What is expected
Copy nothing from the entries below except the lines from the one containing "Si 2p3/2 BE" through the one containing "TiPdSi; P-62m; (10-10)", and copy those exactly.

───── Supplied data

Computed values

Formula, Case, Method, Remark, Result
a free-standing (110) film of 10 cation layers cut from polar orthorhombic (Pca21) HfO2, "polar axis c, bare", r²SCAN+rVV10, this method missed its lab check, "cation interlayer relaxation Δd_1,2 vs. bulk (counted from the surface inward, top and bottom averaged) -17.3 %; cation interlayer relaxation Δd_2,3 vs. bulk (counted from the surface inward, top and bottom averaged) 7.5 %; cation interlayer relaxation Δd_3,4 vs. bulk (counted from the surface inward, top and bottom averaged) -4.8 %; cation interlayer relaxation Δd_4,5 vs. bulk (counted from the surface inward, top and bottom averaged) 1.9 %; cation interlayer relaxation Δd_5,6 vs. bulk (counted from the surface inward, top and bottom averaged) -2.0 %"
free-standing (010) slab of polar orthorhombic (Pca21) ZrO₂ with 6 cation layers, "polar c axis, coverage of 2 H₂O per 27 Å² on each face", r²SCAN+rVV10, not checked against measurements, "cation interlayer relaxation Δd_1,2 vs. bulk (counted from the surface inward, top and bottom averaged) -1.5 %; cation interlayer relaxation Δd_2,3 vs. bulk (counted from the surface inward, top and bottom averaged) 0.1 %; cation interlayer relaxation Δd_3,4 vs. bulk (counted from the surface inward, top and bottom averaged) -0.4 %"
a free-standing (101) film of 10 cation layers cut from polar orthorhombic (Pca21) Hf0.5Zr0.5O2, "polar axis c, Hf and Zr in alternate planes, bare", r²SCAN+rVV10, this method missed its lab check, percent change in the distance between cation planes 1 and 2 with respect to the bulk (counting from the positively polarized surface) -25.9 %; percent change in the distance between cation planes 2 and 3 with respect to the bulk (counting from the positively polarized surface) 13.3 %; percent change in the distance between cation planes 3 and 4 with respect to the bulk (counting from the positively polarized surface) -5.7 %; percent change in the distance between cation planes 4 and 5 with respect to the bulk (counting from the positively polarized surface) 1.9 %; percent change in the distance between cation planes 5 and 6 with respect to the bulk (counting from the positively polarized surface) 0.8 %; percent change in the distance between cation planes 6 and 7 with respect to the bulk (counting from the positively polarized surface) 0.2 %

DFT results

clean Si(100)-p(2×2) with buckled dimers, surface Si atom (bonded to 3 Si, and to O of the adsorbate; 0.5 Å below the adsorbate-free surface's top heavy atom) beside intact adsorbed Cr(CO)6, coverage 0.85 per nm²
functional: HSE06 ΔSCF on r2SCAN+rVV10 geometries
remark: its lab check passed, but had no case like this
Si 2p3/2 BE (vs. E_vac of the adsorbate-free surface, one-point calibration to experiment): 105.02 eV
Si 2p3/2 binding energy shift relative to the substrate peak: 0.72 eV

Computed values

O-Si(IV)-O pathway for oxygen transport in amorphous SiO2 (structure A, around site 3, 119° and 126° Si-O-Si linkages)
functional: PET-MAD (a learned potential)
energy change ΔE of the diffusion jump: -0.605 eV
migration energy: 1.45 eV

S migration path Sn(on Si1+)-Se(on O)-Ge(on Si4+) (SiO2/Si(111) interface, model C, across #20, Si-O-Si 135 deg)
functional: hybrid DFT (HSE06)
energy change ΔE of the diffusion jump: -0.134 eV
migration energy: 0.255 eV

Be hopping along O-Si⁴⁺-O at a Si(001)/SiO2 interface, model B (around 9: Si-O-Si 137° and 151°) at +5.0% strain
functional: r²SCAN (CP2K, on a learned potential's structure)
energy change ΔE of the diffusion jump: -0.723 eV
migration energy: 1.36 eV

Si²⁺–B_O–Si⁴⁺ jump of N across site 32 (∠Si–O–Si = 168°) in model B of the Si(001)/SiO2 interface at a strain of +7.0%
functional: PET-MAD (a learned potential)
energy change ΔE of the diffusion jump: -0.306 eV
migration energy: 2.55 eV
First-principles data

formula; symmetry; system; functional; remark; specific surface energy [J/m²]
TiPdSi; P-62m; (10-10) surface, 14.7 Å film; r2SCAN; -; 2.16
BeOsSi(100) surface; No. 107; 8.9 Å film; HSE06; doubtful: it includes the strain energy of another functional's geometry; 3.19
K2PdS2(100) surface; No. 71; 9.0 Å film; SCAN+rVV10; doubtful: it includes the strain energy of another functional's geometry; 1.07
Sc2GeTe4(100) surface; No. 119; 5.8 Å film; r2SCAN; -; 0.20
orthorhombic lanthanum yttriate(001) surface; No. 62; 5.8 Å film; HSE06; -; 1.17
Ti5MnRh4(101) surface; No. 123; 8.7 Å film; MACE-MPA-0 (machine-learned potential); -; 2.33
Y4ScSb5(100) surface; No. 87; 14.4 Å film; HSE06; doubtful: it includes the strain energy of another functional's geometry; 0.80
zirconium monogermanide (ZrGe); No. 62; (001) surface, 10.7 Å film; PBEsol; -; 1.58
IrZnGa(10-10) surface; No. 189; 8.2 Å film; r2SCAN; -; 1.46
Ni5Cu6(100) surface; No. 12; 12.2 Å film; LDA; doubtful: it includes the strain energy of another functional's geometry; 2.84
BaMg2AgZn(100) surface; No. 107; 9.1 Å film; HSE06; doubtful: it includes the strain energy of another functional's geometry; 0.61
Cd3Hg2SeTe4(11-20) surface; No. 160; 4.5 Å film; BEEF-vdW; doubtful: it includes the strain energy of another functional's geometry; 0.17
Y2NiP(110) surface; No. 38; 8.3 Å film; PBEsol; -; 1.24
K2NaCrH6(110) surface; No. 225; 11.4 Å film; GAM; doubtful: it includes the strain energy of another functional's geometry; 0.44
TiMnSb; Pnma; (010) surface, 3.8 Å film; MACE-MPA-0 (machine-learned potential); -; 1.06
cobalt phosphosulphide (CoPS); No. 31; (010) surface, 13.1 Å film; mBEEF; doubtful: it includes the strain energy of another functional's geometry; 1.49
Cs2CdAsH; P21/m; (010) surface, 6.7 Å film; PET-OMat-S (machine-learned potential); -; 0.27
cadmium monosulfide (CdS); No. 160; (11-20) surface, 4.1 Å film; HSEsol; doubtful: it includes the strain energy of another functional's geometry; 0.37
Pt3Sb2(110) surface; No. 72; 11.1 Å film; HSE06; doubtful: it includes the strain energy of another functional's geometry; 1.43
UBi2O6; P-3m1; (11-20) surface, 5.8 Å film; PBEsol+U; -; 0.49
Sc2FeAg; P4/mmm; (110) surface, 6.6 Å film; HSE06; doubtful: it includes the strain energy of another functional's geometry; 1.76
CdHg3ZnTe5(11-20) surface; No. 160; 4.5 Å film; PBEsol; -; 0.17
TiV4Cr(010) surface; No. 12; 4.1 Å film; HSE06; doubtful: it includes the strain energy of another functional's geometry; 2.46
Sc2MnNiO6(010) surface; No. 14; 10.7 Å film; HSE06; not the ground state; 1.59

Calculated properties

ScNi2TaO6 (R3) was studied in r²SCAN, where its lowest optical phonon at the zone centre (negative if imaginary) equals 156.7 cm⁻¹.

KNiO6I (P312) was studied in RS-DDH, where its onset of strong absorption (10 per μm) equals 3.719 eV, its reflectance at 589 nm equals 13.01 %, its refractive index at 589 nm equals 2.128, its extinction coefficient at 589 nm equals 0.000, its refractive index at 193 nm equals 1.774 and its extinction coefficient at 193 nm equals 0.884.

tetragonal Co₃Al₂ (P4/mmm) was studied in rSCAN, where its density of states within about 0.2 eV of the Fermi level equals 0.499 states/eV per atom, its spin polarisation near the Fermi level equals -36.31 % and its largest spin moment on one atom equals 2.058 μB.

Within PET-MAD-S 1.6 (machine-learned potential), monoclinic YCuGeS₃ (P2₁/m) is found to have a shear modulus (Hill average) of 24.46 GPa, a Young's modulus (Hill average) of 62.16 GPa, a Poisson's ratio (Hill average) of 0.271, a longitudinal speed of sound in a polycrystal of 4.300 km/s, a transverse speed of sound in a polycrystal of 2.411 km/s and an elastic Debye temperature of 289.0 K.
DFT results

| Formula | Space group | Theory | Volume per atom [A^3/atom] |
|---|---|---|---|
| AuPd₂Si₄ | R-3m | GGA-PBEsol | 16.2 |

low-density amorphous InGaZnO$_4$ (4.75 g/cm³), Ga atom (with a share of the trapped electrons; neighbours O at 1.87, 1.89 and 1.94 Å; nearest metal Ga at 2.42 Å; 3.14 Å from the defect) at interstitial H (charge -1; as a hydroxyl; nearest metals Ga at 2.4 Å, Zn at 2.6 Å, In at 2.6 Å, Ga at 3.0 Å and Ga at 3.1 Å) by r2SCAN meta-GGA (remark: such values missed their lab check; a learned potential made the glass; metals trap two of the electrons, and in HSE06 such forms are almost never as stable as charge +1; includes a lasting rearrangement of the glass; the sign means little, as η is near 1) → ⁷¹Ga quadrupolar coupling constant C_Q 19.0 MHz, asymmetry parameter of the nuclear quadrupole interaction 0.91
monoclinic ordered InP₀.₅Sb₀.₅ (010) (P2₁/m), 5.5 Å film
functional: WC
remark: doubtful: it includes the strain energy of another functional's geometry
surface energy σ: 0.50 J/m²

AgSnCl3 (R-3), (10-10) surface, 4.1 Å film
functional: DFT-HSE06
surface energy σ: 0.03 J/m²

cubic NbW₃ (110) (Fm3̄m), 6.7 Å film
functional: PET-OMAD-S (machine-learned potential)
surface energy σ: 3.23 J/m²

Sr2CuGaO3S (P4/nmm), (100) surface, 3.8 Å film
functional: DFT-r2SCAN
surface energy σ: 0.91 J/m²

orthorhombic Cu₂SiS₃ (110) (Cmc2₁), 16.3 Å film
functional: DFT-HSE06
surface energy σ: 0.39 J/m²

tetragonal NbGa (001) (I4₁/amd), 9.8 Å film
functional: PET-OMat-S (machine-learned potential)
surface energy σ: 1.93 J/m²

Ti6WO12 (R-3), (11-20) surface, 9.0 Å film
functional: MACE-MPA-0 (machine-learned potential)
surface energy σ: 0.84 J/m²

monoclinic La₃RuSn (010) (P2₁/m), 10.9 Å film
functional: DFT-HSE06
remark: doubtful: it includes the strain energy of another functional's geometry
surface energy σ: 0.93 J/m²

tetragonal InSn₂Te₄ (110) (I4̄2d), 11.1 Å film
functional: DFT-HSE06
remark: doubtful: it includes the strain energy of another functional's geometry
surface energy σ: 0.13 J/m²

monoclinic SbTeSe (100) (C2/m), 18.8 Å film
functional: PET-OMAD-S (machine-learned potential)
surface energy σ: 0.21 J/m²

L12 Pu₃Ga (111), 7.7 Å film
functional: DFT-r2SCAN
remark: not the ground state; doubtful: it includes the strain energy of another functional's geometry
surface energy σ: 1.15 J/m²

rhombohedral ZnMoF₆ (112̄0) (R3̄), 13.0 Å film
functional: PET-OMat-S (machine-learned potential)
surface energy σ: 0.56 J/m²

orthorhombic FrAuSe (100) (Cmcm), 7.3 Å film
functional: DFT-r2SCAN
surface energy σ: 0.16 J/m²

orthorhombic La₃Al₂Sn₂ (100) (Immm), 8.8 Å film
functional: MACE-MPA-0 (machine-learned potential)
surface energy σ: 0.84 J/m²

tetragonal Mg₄Bi₂N (100) (I4/mmm), 4.3 Å film
functional: PET-OMat-S (machine-learned potential)
surface energy σ: 0.51 J/m²

tetragonal Y₅InTe₄ (001) (I4/m), 9.1 Å film
functional: DFT-r2SCAN
surface energy σ: 0.53 J/m²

{"compound": "Cu3 Sn1", "space_group": "P6_3/mmc", "system": "+1% biaxial strain in the (0001) plane", "method": "HSE06 hybrid DFT", "theoretical band gap [eV]": 0.00, "experiment": "unstrained Cu3 Sn1 (phase not stated): band gap 0 eV (a metal, no gap)"}
{"compound": "Al1 N2 Y1", "space_group": "P3m1", "system": "+1.5% uniaxial strain along [1-100]", "method": "DD-RSH-CAM", "theoretical band gap [eV]": 3.12}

Computed values

As measured, As2Te3 (C2/m) has a = 14.4 Å (300 K, on the paper's own axes) and a density of 6.25 g/cm³ (monoclinic). As₂Te₃ (arsenic(III) telluride) (C2/m, No. 12) was studied in PBE+D3(BJ), where its length of lattice vector a equals 14.02 angstrom, its cell length b equals 4.027 angstrom, its lattice constant c equals 9.692 angstrom, its mass density equals 6.503 g/cm^3, its mean NN distance equals 2.744 angstrom and its angle between the a and c axes of the conventional cell equals 96.30 °.

Within PBEsol, Zr substituting for Hf in HfTi2N3 (I4/mmm) (1 in 5) is found to have a length of lattice vector a of 3.064 angstrom, a lattice constant c of 12.98 angstrom, a mean dopant–neighbour distance over the 6 closest atoms of 2.194 angstrom and a lattice volume change on a per-atom basis of 0.332 %.

InAgPCl (Cm, No. 8) (under +4.5% of biaxial strain in the (10-10) plane (on the ordered crystal's own axes)) was studied in PBE, where its length of lattice vector a equals 7.162 angstrom, its cell length b equals 4.401 angstrom and its lattice constant c equals 7.409 angstrom.

Hafnium on the titanium site in TiSiC₂ (P6₃mc, No. 186) (1 in 8) was studied in PBEsol, where its length of lattice vector a equals 3.183 angstrom, its lattice constant c equals 10.71 angstrom, its mean dopant–neighbour distance over the 4 closest atoms equals 2.112 angstrom and its lattice volume change on a per-atom basis equals 1.498 %.

Within r2SCAN+D3(BJ), chlorine on the sulfur site (site 2 of 3) in TiZrS₃Se (P3m1, No. 156) (1 in 12) is found to have a length of lattice vector a of 3.561 angstrom, a lattice constant c of 11.71 angstrom, a mean dopant–neighbour distance over the 3 closest atoms of 2.640 angstrom and a lattice volume change on a per-atom basis of -0.416 %.

In experiments on CaAl2 (Fd-3m), a = 8.038 Å (Cu2Mg type). Within PBEsol, C15 CaAl2 (Fd-3m) is found to have a length of lattice vector a of 7.949 angstrom.

Chlorine on the sulfur site in Sn₂MgSSe₂ (P-3m1, No. 164) (1 in 4) was studied in r2SCAN, where its length of lattice vector a equals 4.077 angstrom, its lattice constant c equals 10.29 angstrom, its mean dopant–neighbour distance over the 6 closest atoms equals 3.018 angstrom and its lattice volume change on a per-atom basis equals 1.480 %.

In experiments on TiSi2 (Fddd), a = 4.8, b = 8.268, c = 8.552 Å (diffraction, on the paper's own axes) and the density is 4150 kg/m³ (orthorhombic). Within PBE, C54 titanium disilicide (Fddd, No. 70) is found to have a length of lattice vector a of 4.807 angstrom, a cell length b of 8.268 angstrom, a lattice constant c of 8.557 angstrom, a mass density of 4.064 g/cm^3, a mean NN distance of 2.541 angstrom and a min. internuclear distance of 2.533 angstrom.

{"formula": "monoclinic ordered In₀.₆₂₅Ga₀.₃₇₅P", "sg": "C2/m", "xc": "r²SCAN", "mean atomic volume [Å^3/atom]": 19.3}
{"formula": "orthorhombic MoPdSi", "sg": "Pnma", "xc": "r²SCAN", "enthalpy of formation [eV/atom]": -0.37}
{"formula": "Mg2Cd5STe6", "sg": "Cm", "case": "+2% uniaxial strain along [010]", "xc": "GLLB-SC", "calculated energy gap [eV]": 1.89}
{"formula": "YAB (YAl₃B₄O₁₂)", "sg": "R32", "case": "at 12 GPa", "experiment": "YAl3B4O12 (R32) at ambient pressure: optical gap 7.5 eV (ultraviolet transmission cutoff)", "xc": "HSE", "calculated min. direct gap [eV]": 7.597}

Ta-Fe compound TaFe2 (P6_3/mmc) / vdW-DF-cx / net magnetic moment μ: 0.14 μB per atom
LiSrBO3 (P21/c) / r²SCAN / volume: 11.7 A^3/atom [measured: volume 11.64 Å³/atom (diffraction)]
Cr2GaC (P63/mmc) / rev-vdW-DF2 / elastic stiffness c33: 326 GPa / elastic stiffness c44: 131 GPa / elastic stiffness c66: 119 GPa
HoPO4 (I41/amd) / rev-vdW-DF2 / E_form: -3.18 eV atom⁻¹ [measured: formation enthalpy -1972 kJ/mol (powder, 298.15 K, oxide-melt solution calorimetry)]
cesium mercury sulfide (Cs2Hg3S4) (Ibam) / r2SCAN+D4 / volume: 29.6 A^3/atom [measured: volume 29.19 Å³/atom (293 K, diffraction)]
inverse Heusler Fe2CoGa / BEEF-vdW / net magnetic moment μ: 1.44 μB per atom [measured: Fe2CoGa (L2_1, Fm-3m): saturation moment per atom 1.27 μB]
AgSbO3 (Fd-3m) / r²SCAN / volume: 13.6 A^3/atom [measured: volume 13.44 Å³/atom (298 K, diffraction)]
CdCl2-type CoCl2 (R-3m) / vdW-DF-cx / E_form: -0.68 eV atom⁻¹ [measured: formation enthalpy -313 kJ/mol, or -1.08 eV/atom (298 K, assessed thermochemical data)]
YSAG (Y3Sc2Al3O12) / r2SCAN0 / cell length a: 12.276 Å [measured: a = 12.271 Å (garnet)]
Cu12Sb4S13 (I-43m), on the r2SCAN structure / HISS / computed band gap: 0.00 eV
w-AlN / r2SCAN+rVV10 / elastic stiffness c33: 384 GPa / elastic stiffness c44: 123 GPa / elastic stiffness c66: 134 GPa [measured: C33 390 GPa, C44 118 GPa (hexagonal, single crystal, 298 K), C66 131 GPa (single crystal, ultrasonic pulse-echo)]
antifluorite Mg2Ge (Fm-3m) / r²SCAN / ε∞: 13.0 [measured: electronic permittivity 13.9]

Computed values

When Cu8Sb (space group I4/mmm) is calculated with r2SCAN meta-GGA, the modulus of elasticity in shear is 40.8 GPa, the Young's modulus is 112 GPa, the Poisson's ratio σ is 0.37, the calculated density is 9.16 g cm⁻³, the K is 141 GPa and the elastic anisotropy index Aᵁ is 1.7.

We ran r2SCAN meta-GGA on Y6Mg23Ru (space group Fm-3m) and found that its modulus of elasticity in shear is 20.6 GPa, its Young's modulus is 53.4 GPa, its Poisson's ratio σ is 0.29, its calculated density is 2.71 g cm⁻³, its K is 42.9 GPa and its elastic anisotropy index Aᵁ is 2.0.

When AgInSe2 (space group R3m) is calculated with r²SCAN+rVV10, the modulus of elasticity in shear is 8.4 GPa, the Young's modulus is 23.9 GPa, the Poisson's ratio σ is 0.42, the calculated density is 5.69 g cm⁻³, the K is 49.6 GPa and the elastic anisotropy index Aᵁ is 1.9. In the lab, AgInSe2 (chalcopyrite, I-42d) shows a density of 5.81 g/cm³ (X-ray) and a bulk modulus of 42 GPa.

We ran r²SCAN+U on Mn2Ti3Sn(PO4)6 (space group R3) and found that its modulus of elasticity in shear is 57.2 GPa, its Young's modulus is 151 GPa, its Poisson's ratio σ is 0.32, its calculated density is 3.43 g cm⁻³, its K is 137 GPa and its elastic anisotropy index Aᵁ is 0.08.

PET-OMat-S+D3(BJ) (machine-learned potential) gives Al4SSe2Te [P3m1] (remark: without LO-TO splitting) a top zone-centre optical mode of 453 cm⁻¹.

DFT-PBE gives N3NbTiV [P3m1] (-0.8% biaxial strain in the (11-20) plane) a (11-20) out-of-plane strain of 0.444 %.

First-principles data

crystal & space group & theory & remark & magnetization M [μB per atom] \\
\hline
lithium molybdenum sulfide (LiMo$_4$S$_8$) & R3m, rhombohedral & r2SCAN meta-GGA & - & 0.0 \\
Heusler Ru$_2$MnSi & - & r2SCAN meta-GGA & - & 0.0 \\
BiO(PO4) & C2/c & r2SCAN meta-GGA & - & 0.0 \\
lanthanum antimonide (La$_5$Sb$_3$) & P6$_3$/mcm, hexagonal & r2SCAN+rVV10 & the magnetic order is undecided & 0.2 \\
Cl2 O7 Sm2 Ta2 & C2/m, monoclinic & r2SCAN meta-GGA & 4f moments left out & 0.0 \\
Li3NiOF3 & P4/mmm & HSE06 hybrid DFT & - & 0.0 \\
barium rhodium germanide (BaRhGe$_3$) & I4mm, tetragonal & r2SCAN meta-GGA & - & 0.0 \\
copper uranium oxide (Cu$_2$UO$_4$) & C2/m, monoclinic & r2SCAN+rVV10 & - & 0.0 \\
MgZrFe$_4$ intermetallic & F-43m, cubic & r2SCAN meta-GGA & - & 1.3 \\
ScIrPt2 & P4/mmm & r2SCAN meta-GGA & - & 0.0 \\
elpasolite Cs$_2$NaHoF$_6$ & - & DFT (PBE) & 4f moments left out & 0.0 \\
mercury chloride (HgCl) & I4/mmm, tetragonal & r2SCAN+D3 & - & 0.0 \\
LiPrPtSn & Pnnm & r2SCAN meta-GGA & 4f moments left out & 0.0 \\
lithium manganese fluoride (Li$_2$MnF$_6$) & P4$_2$/mnm, tetragonal & r2SCAN+U & the magnetic order is undecided & 0.3 \\
La2Fe2P2N & C2/m & r2SCAN meta-GGA & - & 0.0 \\
Cd2 Cl1 P3 & C2/c, monoclinic & DFT (PBE) & - & 0.0 \\
Cl1 I1 Zr1 & Pnma, orthorhombic & HSEsol & - & 0.0 \\
C1 Eu1 O3 & R-3c, rhombohedral & r2SCAN meta-GGA & - & 1.4 \\
Bi2 O12 Pb3 Si3 & P6$_3$/m, hexagonal & r2SCAN meta-GGA & - & 0.0 \\
cubic Pb$_2$MgTeO$_6$ & - & r2SCANh & - & 0.0 \\
lanthanum iron silicide (LaFe$_2$Si$_2$) & I4/mmm, tetragonal & DFT (PBE) & - & 0.0 \\
LiCa3 & R-3m & r2SCAN+rVV10 & - & 0.0 \\
CaBiO3 & Pnma & r2SCAN meta-GGA & - & 0.0 \\
rubidium yttrium hydride (Rb$_3$Y$_2$H$_8$) & I4/mmm, tetragonal & DFT (PBE) & - & 0.0 \\
MoFeRa$_{2}$O$_{6}$ & I4/mmm & r2SCAN meta-GGA & the magnetic order is undecided & 0.4 \\
ordered Mg$_{0.5}$Zn$_{0.5}$Ag & Fm-3m, cubic & DFT (PBE) & - & 0.0 \\
WIrB4 & Pmma & r2SCAN meta-GGA & - & 0.0 \\
Cl2 F2 K1 Mn1 & P4/mmm, tetragonal & r2SCAN+U & - & 0.7 \\
H6 O10 S2 Sr1 & P-3, trigonal & r2SCAN+rVV10 & - & 0.0 \\
lithium lutetium niobium oxide (LiLu$_2$NbO$_6$) & R3, rhombohedral & r2SCANh & - & 0.0 \\
ordered K$_{0.4}$Na$_{2.6}$Bi & I4/mmm, tetragonal & r2SCAN+rVV10 & - & 0.0 \\
Sn2Ta2O3F8 & P-1 & r2SCAN+rVV10 & - & 0.0 \\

GAM gives CrAl4 (Im-3m) a mean atomic volume of 18 Å^3/atom.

DFT (LDA) run on MgZn3SSe3 in Pm, +2% biaxial strain in the (001) plane finished: volume = 22.0 Å^3/atom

Calculated properties

[ωB97X-D3(BJ)] gaseous Ru(Me-amd)2(CO), name: carbonylbis(N,N'-dimethylacetamidinato)ruthenium: largest N–Ru–N bond angle = 166 deg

DFT results

trigonal Mo3Si5C8 [P3m1, trigonal] by r2SCAN -> lattice parameter a 3.102 Å, unit-cell edge length c 21.73 Å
Cs3LaY2Se6 (space group C2/m) / r2SCAN+rVV10 / average Bader volume of Cs: 37.6 Å3 / average Bader volume of La: 22.2 Å3 / average Bader volume of Y: 15.6 Å3 / average Bader volume of Se: 38.7 Å3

──────────

Problem solution
Si 2p3/2 BE (vs. E_vac of the adsorbate-free surface, one-point calibration to experiment): 105.02 eV
Si 2p3/2 binding energy shift relative to the substrate peak: 0.72 eV

Computed values

O-Si(IV)-O pathway for oxygen transport in amorphous SiO2 (structure A, around site 3, 119° and 126° Si-O-Si linkages)
functional: PET-MAD (a learned potential)
energy change ΔE of the diffusion jump: -0.605 eV
migration energy: 1.45 eV

S migration path Sn(on Si1+)-Se(on O)-Ge(on Si4+) (SiO2/Si(111) interface, model C, across #20, Si-O-Si 135 deg)
functional: hybrid DFT (HSE06)
energy change ΔE of the diffusion jump: -0.134 eV
migration energy: 0.255 eV

Be hopping along O-Si⁴⁺-O at a Si(001)/SiO2 interface, model B (around 9: Si-O-Si 137° and 151°) at +5.0% strain
functional: r²SCAN (CP2K, on a learned potential's structure)
energy change ΔE of the diffusion jump: -0.723 eV
migration energy: 1.36 eV

Si²⁺–B_O–Si⁴⁺ jump of N across site 32 (∠Si–O–Si = 168°) in model B of the Si(001)/SiO2 interface at a strain of +7.0%
functional: PET-MAD (a learned potential)
energy change ΔE of the diffusion jump: -0.306 eV
migration energy: 2.55 eV
First-principles data

formula; symmetry; system; functional; remark; specific surface energy [J/m²]
TiPdSi; P-62m; (10-10) surface, 14.7 Å film; r2SCAN; -; 2.16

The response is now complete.